The Tricks' garden has Eden beat, no contest. Built around two old houses in downtown Tempe well off the beaten beer-spilled path of Mill Avenue the trellised, bricked, vine-covered spot is the perfect place to sit at the bar or relax at a table, with a good glass of wine. And one more thing we can guarantee: No one in Eden knew how to cook the way the Tricks do with menu temptations like marinated quail with a coffee honey vinaigrette or pistachio-crusted rack of lamb. Paradise.

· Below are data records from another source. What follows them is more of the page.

Calculated results with some random noise added

[approximate HSE06] wurtzite GaN, single S atom replacing N immediately neighbouring the V_N defect (remark: S_N–v_N(+4) may not be converged; at or just beyond a band edge in HSE06): +4/+2 ionization level above the VBM = 0.37 eV
[approximate HSE06] polar orthorhombic HfO2, O vacancy paired with the Sc_Hf substitutional defect at nearest-neighbour distance: thermodynamic +1/0 level above the valence band = 4.2 eV
[approximate HSE06] fluorite CaF2, extra, interstitial H atom paired with a H atom at an interstitial site: binding energy (positive if they attract) (H_i(+1) + H_i(+1) → H_i–H_i(+2)) = -0.88 eV
[approximate HSE06] 4H-SiC [P63mc], C interstitial beside substitutional Si on the C sublattice (remark: Si_C–C_i(+4) has rearranged away from the named sites; Si_C–C_i(+4) may not be converged): binding energy (positive if they attract) (Si_C(+1) + C_i(+2) + h⁺ → Si_C–C_i(+4)) = 5.25 eV
[approximate HSE06] silicon, Al on the Si site next to a vacant Si site: reaction energy gain for Al_Si(-1) + v_Si(+1) → Al_Si–v_Si(0) = 1.54 eV
[approximate HSE06] HfZrO4 [Pc], fluorine on the oxygen site next to scandium replacing a hafnium atom, an ordered alloy: binding energy for all-neutral constituents = 5.06 eV
[approximate HSE06] monoclinic ZrO2, Hf on Zr's site next to interstitial O: binding energy (positive if they attract) (between neutral defects) = -0.37 eV
[approximate HSE06] zinc-blende InP, V_P defect with Cd occupying one In site as its nearest neighbour: binding energy (positive if they attract) (Cd_In(-1) + v_P(+1) → Cd_In–v_P(0)) = 0.61 eV
[approximate r2SCAN] Si2N2O [Cmc21], vacancy-mediated carbon diffusion, orthorhombic, on N's site, paired with a vacancy of N, charge 0: activation energy for migration (along [0 0 1]) = 5.54 eV
[approximate HSE06] rutile SnO2, V_Sn vacancy (remark: v_Sn(-4) may not be converged; v_Sn can rearrange into a lower defect): ε(-3/-4) − E_V = 2.66 eV
[approximate HSE06] SiGe [F-43m], interstitial Fe diffusion, ordered zinc-blende, charge +1, unpaired electrons: 3 (remark: The search reached its limit of time before it had tried every likely hop, so a lower path is likelier than usual): activation energy for migration (in all three dimensions) = 0.3 eV
[approximate r2SCAN] rock-salt MgO, Cl on interstitial sites in charge state +1: energy barrier for diffusion (excluding formation) (in all three dimensions) = 1.92 eV
[approximate r2SCAN] GeO2 [P42/mnm], interstitial Cl atom, q = -1, rutile (remark: In r2SCAN a form with the displaced host atom further from the guest, or the host further rearranged, lies up to 0.3 eV below the lowest compact form): hopping barrier for long-range diffusion (along [0 0 1]) = 0.02 eV
[approximate HSE06] wurtzite ZnO, interstitial H in the first coordination shell of one Si atom in place of a host Zn atom: transition level below conduction band (+3/+1) = 0.66 eV
[approximate r2SCAN] Al2O3 [R-3c], Ar atom at an interstitial site in charge state 0, corundum (remark: The lowest form's or the saddle's largest moves, in the smaller cell and then in HSE06, add up to over 0.8 Å, so HSE06's value is less sure): hopping barrier for long-range diffusion (within the (0 0 1) plane) = 1.24 eV
[approximate r2SCAN] WS2, diffusing Hf interstitials with charge 0, bulk 2H (remark: In r2SCAN a form with the displaced host atom further from the guest, or the host further rearranged, lies up to 0.2 eV below the lowest compact form; If the spin changes on the way, to 2 unpaired electrons, the barrier in r2SCAN could be as low as 0.64 eV; If the spin changes on the way, to 2 unpaired electrons, the barrier in HSE06 could be as low as 0.69 eV): activation energy for migration (within the (0 0 1) plane) = 0.58 eV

According to the Bible, our ancient ancestors Adam and Eve grew ashamed at their nudity in the Garden of Eden after sampling forbidden fruit from the tree of knowledge, and thusly, mankind was forever cursed with a sense of body modesty. Well, you can finally feel good about dropping trou outside the confines of your residence (without getting thrown in the cooler) inside the confines of El Dorado Hot Springs. This picturesque mineral-water spa located 45 miles west of the Valley is a clothing-optional compound with a bounty of bathing pools and tubs filled with natural H2O pumped straight from a subterranean spring. Five private areas located inside fenced areas and historic buildings including a small post office where old-school civil servants soaked their letter-carrying carcasses back in the day allow you to take a dip away from the prying eyes of the public for only $10 an hour per person. If you're feeling a bit more exhibitionistic, there's also a semi-private pool for $7.50 an hour per person. Cell phones and cameras are forbidden, however, so you needn't worry about any saucy pics of your skinny-dipping adventures getting posted on the Internet.

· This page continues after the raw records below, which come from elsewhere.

Rough figures, taken from calculations and perturbed at random

Formula	Space group	System	Method	Remark	Result
zinc-blende GaAs	F-43m	B on Ga's site next to In on Ga's site	approximate HSE	-	binding energy (positive if they attract) (B_Ga(0) + In_Ga(0) → B_Ga–In_Ga(0)) 0.27 eV
ferroelectric orthorhombic HfO2	-	pair made of a strontium atom occupying a hafnium lattice site and a titanium atom occupying a hafnium lattice site	approximate HSE	-	binding energy (positive if they attract) (Sr_Hf(-2) + Ti_Hf(-1) → Sr_Hf–Ti_Hf(-3)) 0.05 eV
wurtzite GaN	P63mc	Mg on Ga's site next to a vacancy of Ga	approximate HSE	Mg_Ga–v_Ga(+2) can rearrange into a lower defect; the host may rearrange around Mg_Ga–v_Ga(+2); Mg_Ga–v_Ga can rearrange into a lower defect	binding energy (positive if they attract) (Mg_Ga(0) + v_Ga(+1) + h⁺ → Mg_Ga–v_Ga(+2)) 1.82 eV
4H-SiC	P63mc, No. 186	pair made of a boron atom occupying a silicon lattice site and a magnesium atom occupying a silicon lattice site	approximate HSE	B_Si–Mg_Si can rearrange into a lower defect	binding energy (positive if they attract) (between neutral defects) 0.74 eV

The appletini is the quintessential frou-frou cocktail. Flirty. Tasteful. Fun. Grilled Expedition at Desert Ridge Marketplace offers an appletini that's shaken, not stirred, and garnished with a Granny Smith apple slice. Its house special martini isn't exactly a trade secret just vodka with a splash of sour apple liquor but the restaurant's bartenders manage to get just the perfect combination of sweet and tart. This is an apple that will definitely sink its teeth into you.
Phoenix summers are hell. By August, the only flowers left alive in this town are on night-blooming cactuses. Wright House proprietors Peggy and Michael Wright must have made a pact with Satan's gardener, because somehow their lush landscaping manages to stay green and flowering nearly all year. The property houses three buildings a historic cottage house, an English ballroom and a recently added French villa that can be rented for weddings, special occasions and private parties. Wrought-iron fences and delicate gazebos are covered with ivy and fragrant jasmine. Stone walkways snake through country gardens planted with roses and perennials bursting in vibrant shades of fuchsia, pink and saffron. The best part? There's not one goddamned cactus on the lot.
For those of you who specialize in committing the most profane acts of immorality, now you can royally piss off God in a variety of ways at Apollo's Greek God Revue. As if the infamously sassy GLBT clientele that frequents Apollo's wasn't enough to get on the Lord's bad side, now guests can further annoy the Most High with the overt idolatry of Dionysian-loving tranny sing-alongs, the likes of which some fundamentalists might say could invoke the wrath of God with more urgency than the folks in those little towns called Sodom and Gomorrah. To add injury, the party happens every Sunday night, a day typically reserved by the rightest of the right for spiritual fasting and meditation. Perhaps the guys at Apollo's view their wacky Sunday night Greek drag extravaganzas as worshipful in their own way. Since the Lord hasn't struck them down yet, be sure not to miss a week; that would really light up this already fabulous party!